-- What the task asks --
Taking the line with "Result | measured |" as the first and the line with "diffuse reflectance) |" as the last, set down exactly every line in that range from the entries below, and no more.

-- Task inputs --
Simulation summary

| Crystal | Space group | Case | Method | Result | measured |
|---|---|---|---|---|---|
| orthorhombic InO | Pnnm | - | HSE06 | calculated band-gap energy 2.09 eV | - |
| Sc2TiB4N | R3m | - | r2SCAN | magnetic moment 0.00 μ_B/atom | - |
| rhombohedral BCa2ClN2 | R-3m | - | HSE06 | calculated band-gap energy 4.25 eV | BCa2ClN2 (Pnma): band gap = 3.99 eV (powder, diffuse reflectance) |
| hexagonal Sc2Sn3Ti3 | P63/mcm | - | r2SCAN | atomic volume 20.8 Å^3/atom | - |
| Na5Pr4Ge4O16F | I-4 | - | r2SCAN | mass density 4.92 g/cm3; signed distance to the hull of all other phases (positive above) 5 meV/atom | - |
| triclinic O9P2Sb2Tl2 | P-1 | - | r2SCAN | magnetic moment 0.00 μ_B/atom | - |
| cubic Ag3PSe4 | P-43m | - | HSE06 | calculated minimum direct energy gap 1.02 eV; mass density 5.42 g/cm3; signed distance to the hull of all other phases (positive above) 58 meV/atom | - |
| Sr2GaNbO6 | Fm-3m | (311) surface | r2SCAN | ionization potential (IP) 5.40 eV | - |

-- Problem solution --
| Crystal | Space group | Case | Method | Result | measured |
|---|---|---|---|---|---|
| orthorhombic InO | Pnnm | - | HSE06 | calculated band-gap energy 2.09 eV | - |
| Sc2TiB4N | R3m | - | r2SCAN | magnetic moment 0.00 μ_B/atom | - |
| rhombohedral BCa2ClN2 | R-3m | - | HSE06 | calculated band-gap energy 4.25 eV | BCa2ClN2 (Pnma): band gap = 3.99 eV (powder, diffuse reflectance) |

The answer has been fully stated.